If everything police leaked about Trayvon’s school record were true, that information was not known to Zimmerman the night he killed the Black youth. And it certainly did not give Zimmerman the authority to act as the judge, jury and executioner.
For more than a month, Bill Lee, the Sanford police chief who has temporarily stepped aside, maintained that his department could not file charges against Zimmerman’s because of the state’s “Stand Your Ground Law,” which provides broad protection for a person claiming to be acting in self-defense.
“Zimmerman provided a statement claiming he acted in self defense which at the time was supported by physical evidence and testimony,” Lee wrote in a memo posted on the city’s Website. “By Florida State law, enforcement was PROHIBITED from making an arrest based on the facts and the circumstances they had at the time.”
It has since been learned that while Chief Lee was sounding like Zimmerman’s defense attorney in public, his department had originally requested an arrest warrant from the Seminole County State Attorney’s office.

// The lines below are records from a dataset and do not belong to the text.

Calculated properties

trigonal WSSe [P-3m1, #164], ordered P-3m1 structure with 0% unlike-atom pairs
functional: PET-OMat-S+D3(BJ) (machine-learned potential)
formation energy from the elements: -0.74 eV per atom

orthorhombic InAuO [Cmme, #67]
functional: GGA-PBEsol
formation energy from the elements: -0.27 eV per atom

titanium aluminium carbide 312 MAX phase
functional: GGA-PBE
formation energy from the elements: -0.83 eV per atom

rhombohedral LaYSc$_2$O$_6$ [R32, #155]
functional: GGA-PBEsol
remark: doubtful: it includes the strain energy of another functional's geometry
formation energy from the elements: -3.56 eV per atom

La3TiBi2O9 [Cmmm]
functional: WC
formation energy from the elements: -2.24 eV per atom

orthorhombic lead aluminate [Ama2, #40]
functional: GGA-PBE
remark: doubtful: it includes the strain energy of another functional's geometry
formation energy from the elements: -2.52 eV per atom

orthorhombic ZrMoGeSi$_3$ [Amm2, #38]
functional: PET-OMat-S (machine-learned potential)
formation energy from the elements: -0.31 eV per atom

hexagonal Ag$_2$Ga [P-62m, #189]
functional: SCAN
remark: doubtful: it includes the strain energy of another functional's geometry
formation energy from the elements: -0.02 eV per atom

trigonal MoRu$_2$Co$_3$ [P3m1, #156]
functional: MACE-MPA-0 (machine-learned potential)
formation energy from the elements: 0.16 eV per atom

vacancy-ordered double perovskite potassium iodoplatinate [Fm-3m, #225]
functional: r2SCAN meta-GGA
formation energy from the elements: -1.03 eV per atom

trigonal HfSnS$_2$Se$_2$ [P3m1, #156]
functional: DFT-LDA
formation energy from the elements: -1.01 eV per atom

rhombohedral AuBiTeSe [R3m, #160]
functional: GGA-PBEsol
formation energy from the elements: -0.11 eV per atom

hexagonal Cs$_2$RbNi$_3$F$_9$ [P6$_3$/mmc, #194]
functional: PBE+U
formation energy from the elements: -2.62 eV per atom

tetragonal LiInCl$_2$ [P4/mmm, #123]
functional: GGA-PBEsol
formation energy from the elements: -1.15 eV per atom

triclinic SnGeSb$_2$Te$_5$ [P1, #1], ordered P1 structure with 56% unlike-atom pairs
functional: GGA-PBEsol
formation energy from the elements: -0.10 eV per atom

trigonal CuCdZn$_2$O$_4$ [P3m1, #156]
functional: GGA-PBE
formation energy from the elements: -1.02 eV per atom

cubic RuNi$_2$Ge [Fm-3m, #225]
functional: SevenNet-l3i5 (machine-learned potential)
formation energy from the elements: 0.05 eV per atom

rhombohedral Li$_2$NbTaO$_6$ [R-3, #148], ordered R-3 structure with 100% unlike-atom pairs
functional: SevenNet-l3i5 (machine-learned potential)
formation energy from the elements: -2.57 eV per atom

orthorhombic HfZr$_2$SnO$_8$ [C222, #21]
functional: GGA-PBE
formation energy from the elements: -2.93 eV per atom

orthorhombic NiAsSe [Immm, #71]
functional: GGA-PBE
remark: doubtful: it includes the strain energy of another functional's geometry
formation energy from the elements: -0.05 eV per atom

Mo4 S1 Se1 Te6 [P3m1]
functional: rSCAN
remark: doubtful: it includes the strain energy of another functional's geometry
formation energy from the elements: -0.40 eV per atom

ZrTi2Pb2Sn2 [Fmmm]
functional: GGA-PBEsol
remark: doubtful: it includes the strain energy of another functional's geometry
formation energy from the elements: -0.04 eV per atom

trigonal Cs$_2$In$_2$Fe$_2$O$_7$ [P-31m, #162]
functional: PBE+U
formation energy from the elements: -1.71 eV per atom

trigonal Zn$_3$SiSe [P3m1, #156]
functional: MACE-MPA-0 (machine-learned potential)
formation energy from the elements: -0.01 eV per atom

Simulation summary

r2SCAN predicts that Na interstitial at the (111) intrinsic stacking fault in ZnSe (space group F-43m) (defect charge of +1) (remark: not checked against measurements) has a segregation energy (on the lowest site in the fault, negative if bound, from the side of the polar fault on which the guest's energy is lower) of -0.327 eV.
RPBE//rev-vdW-DF2 gives the dissociation of adsorbed CH$_{3}$N(C)CHCN(CH)CH$_{3}$ into adsorbed CH$_{3}$N(C)CHCN(C)CH$_{3}$ and H on Co(0001) (remark: not checked against measurements) a reaction energy (each species adsorbed separately) of -0.29 eV.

Computed values

* monoclinic HfO₂, Hf-site Sr adjacent to H at an interstitial site (Sr_Hf–Hᵢ), total magnetic moment 1 μB for q = 0 and 0 μB for q = -1: HSE (remark: one charge is never the lowest (negative U)) ΔQ (0/-1) 3.64 amu^½ Å, maximum atomic displacement between charge states 0 and -1 0.23 Å
* amorphous Ga-Zn-O with Ga:Zn = 1:5, O atom (bonded to 1 Ga and 2 Zn; 3.10 Å from the defect) at an O vacancy holding one H (charge +1; as H on metal; the missing O was bonded to 1 Ga and 2 Zn; nearest metals Ga at 1.9 Å, Zn at 2.0 Å, Zn at 2.6 Å, Zn at 2.8 Å and Zn at 2.9 Å): r²SCAN (remark: such values missed their lab check; a learned potential made the glass; includes a lasting rearrangement of the glass; the sign means little, as η is near 1) ¹⁷O quadrupole coupling C_Q (eQV_zz/h) -3.86 MHz, electric-field-gradient (EFG) asymmetry η 0.92
* amorphous InGaZnO4, O atom (bonded to 4 In; 3.64 Å from the defect) at an O vacancy (charge +2; the missing O was bonded to 1 In, 1 Ga and 1 Zn; nearest metals In at 2.1 Å, Ga at 2.3 Å, Zn at 2.4 Å, In at 3.0 Å and In at 3.4 Å): HSE06 on r2SCAN geometries (remark: such values missed their lab check; a learned potential made the glass) ¹⁷O quadrupole coupling C_Q (eQV_zz/h) -3.08 MHz
* gas-phase electron-impact dissociative ionization Ti(SiH₃)Cl₃ + e⁻ → Ti(SiH₃)Cl₂⁺ (rearranged) + Cl + 2e⁻: ωB97M-V//ωB97X-D3(BJ) (remark: not checked against measurements; unsure, as CCSD(T) disagrees) thermochemical threshold Eth(0 K) 11.71 eV
* Mg₃Sn (P6₃/mmc, hexagonal), r2SCAN lattice parameters and atomic positions: r2SCAN+SOC + Boltzmann transport with a constant mean free path (remark: not checked against measurements) [ρ(B) − ρ(0)]/ρ(0) (orbital, B ⊥ J, mean of three axes, Bλ = 100 T nm) 2.9 %, [ρ(B) − ρ(0)]/ρ(0) (orbital, B ⊥ J, mean of three axes, Bλ = 1000 T nm) 78 %, orbital Δρ/ρ (B ∥ I, three-axis average, Bℓ = 100 T nm) 1.3 %, orbital Δρ/ρ (B ∥ I, three-axis average, Bℓ = 1000 T nm) 22 %
* amorphous In-Ga-Zn oxide (In:Ga:Zn = 4:1:1), Ga atom (bonded to 5 O; 3.91 Å from the defect) at an O vacancy holding two H (charge 0; as two H on metals; the missing O was bonded to 3 In and 1 Ga; nearest metals In at 2.2 Å, In at 2.2 Å, In at 2.2 Å, Ga at 2.3 Å and In at 3.1 Å): LAK on r2SCAN geometries (remark: such values missed their lab check; a learned potential made the glass) C_Q(⁷¹Ga) 6.7 MHz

The case was originally categorized as “homicide/negligent manslaughter.”
Angela Corey, the special prosecutor appointed to handle the case, told the Miami Herald: “I can tell you that the police went to the state attorney with a capias request [a request for charges to be filed], meaning: ‘We’re through with our investigation and here it is for you.’”
Seminole County State Attorney Norm Wolfinger did not grant the request but later impaneled a grand jury to determine if charges should be brought against Zimmerman. Gov. Rick Scott selected Corey to serve as special prosecutor in the case, replacing Wolfinger. The grand jury is scheduled to convene April 10.
In secret proceedings, the grand jury is expected to weigh whether Zimmerman should be charged with manslaughter or murder. Experts say manslaughter is the more likely charge. It is a crime that is usually committed in the heat of passion and requires proof that Zimmerman’s actions were wanton and reckless. If convicted, Zimmerman could be sentenced up to 30 years in prison. The normal sentence is 15 years but Florida law provides extra time for the deaths of children the elderly, the disabled and caregivers.
Former Florida Gov. Jeb Bush, who signed the “Stand Your Ground” bill into law, says it is not applicable in this case.
“This law does not apply to this particular circumstance,” Bush said after an education panel discussion at the University of Texas at Arlington. “Stand your ground means stand your ground. It doesn’t mean chase after somebody who’s turned their back.”